Call a topological space $\langle X,\mathscr{O}\rangle$ regular iff it is both $T_0$ and $T_3$: for every point $x\notin A$, where $A$ is a closed subsets of $X$, there are open and disjoint sets $V$ and $U$ such that $x\in V$ and $A\subseteq U$.
A $\langle X,\mathscr{O}\rangle$ space is linear-based iff in every its point there is a local basis which is linearly ordered by $\subseteq$ relation.
Could you give me an example of a regular space which is not linear-based?
An uncountable product of copies of the unit interval or of the discrete two element space. Indeed none of the points in this space has a linearly ordered local basis.

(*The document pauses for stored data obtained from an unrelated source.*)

Calculated properties

| Crystal | System | Method | Remark | Result |
|---|---|---|---|---|
| gas-phase reaction Ru(EtCp)(dmpd) → Ru(cyclo[C(CH2)CHCHCHCH])(dmpd) + CH3 | dmpd: 2,4-dimethylpentadienyl | rev-vdW-DF2//PBE0-D3(BJ) | not checked against measurements | reaction enthalpy at 298 K 318.4 kJ/mol |
| amorphous In-Ga-Zn-O (In:Ga:Zn = 1:1:2) | O atom (bonded to 1 In, 1 Ga and 2 Zn; to 1 In, 2 Ga and 1 Zn without the defect; 3.96 Å from the defect) at interstitial H (charge -1; as a hydroxyl; nearest metals Zn at 2.4 Å, Zn at 2.5 Å, In at 2.7 Å, Zn at 2.8 Å and Zn at 3.3 Å) | LAK on r2SCAN geometries | such values missed their lab check; a learned potential made the glass; metals trap two of the electrons, and in HSE06 such forms are almost never as stable as charge +1; includes a lasting rearrangement of the glass | quadrupole coupling C_Q of ¹⁷O -2.22 MHz |
| bare amorphous InGaZnO4 substrate | surface O atom (bonded to Ga, and to C of the adsorbate; 0.1 Å above the adsorbate-free surface's top heavy atom) beside intact adsorbed hexafluorobutadiene, coverage 0.86 × 10¹⁴ cm⁻² | PBEsol ΔSCF on r2SCAN+rVV10 geometries | its lab check passed, but had no case like this; one small patch, and a learned potential made the glass; a bond of the surface opens | core-level O 1s binding energy (from the vacuum level of the adsorbate-free surface, calibrated to one measured line) 537.83 eV; core-level O 1s binding-energy shift (relative to the substrate's own line) 1.75 eV |
| gas-phase dipolar dissociation e⁻ + YH → Y⁺ + H⁻ + e⁻ | - | ωB97M-V//ωB97X-D3(BJ) | not checked against measurements; a ground state's spin is unsure; spin-contaminated | thermochemical threshold energy at 0 K 8.20 eV |
| amorphous In-Ga-Zn-O (In:Ga:Zn = 1:4:1) | O atom (bonded to 1 In and 2 Ga; 2.63 Å from the defect) at an O vacancy holding two H (charge +2; as one H on metal and a hydroxyl; the missing O was bonded to 1 In and 2 Ga; nearest metals Ga at 1.6 Å, Ga at 2.0 Å, In at 2.6 Å, Ga at 3.2 Å and Ga at 3.3 Å) | r²SCAN | such values missed their lab check; a learned potential made the glass | quadrupole coupling C_Q of ¹⁷O 5.44 MHz; field-gradient asymmetry η 0.61 |
| polar o-phase (Pca21) Hf0.5Zr0.5O2 (011) film with 8 layers of metal ions and vacuum on both sides | polar axis along c, alternating Hf and Zr planes, 1 H2O adsorbed per 37 Å² surface cell on each side | r2SCAN+rVV10 | not checked against measurements; it may have no barrier to the lower form; sensitive to the arrangement of H; only metastable; the k-mesh can miss a band edge | electron affinity (from the bulk band edge, polarization's positive face) 1.37 eV; electron affinity (from the bulk band edge, polarization's negative face) 3.38 eV |
| gaseous GeH(GeH3) | name: (germyl)hydridogermanium | ωB97M-V//ωB97X-D3(BJ) | - | Ge 4p share of the extra electron's orbital in the relaxed anion 94 %; H 1s share of the extra electron's orbital in the relaxed anion 5 %; root-mean-square radius of the extra electron's orbital in the relaxed anion 2.0 Å |
| 4H-SiC (space group P6₃mc) in which As replaces 2.78% of the Si atoms (1.3×10²¹ cm⁻³) | dopants: neutral and periodic, site: quasi-cubic, neighbors: 4 C, lattice: undoped r2SCAN, site symmetry: 3m, SOC: off | LAK on r2SCAN geometries | not checked against measurements; another form is close in energy, and other methods may prefer it | Fermi level above the conduction band edge 0.344 eV |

Let us have a look at the latter. Let $X:= \prod_I \{0,1\}$, let $0\in X$ be the sequence which is zero everywhere and let $S_i\subset X$ be the subset consisting of all sequences whose $i$-th coordinate is zero.
By definition of the product topology, any open neighborhood of $0$ can be contained in only finitely many of the $S_i$'s.
Now suppose you have a linearly ordered basis $B$. Assign to each basis element $U$ the finite subset $f(U) = \{i\in I| S_i\supset U\}$.
Since $B$ is a basis, we know that every $i$ appears in some $f(U)$. It follows that $I$ is an union of nested, finite sets and hence countable. Contradiction!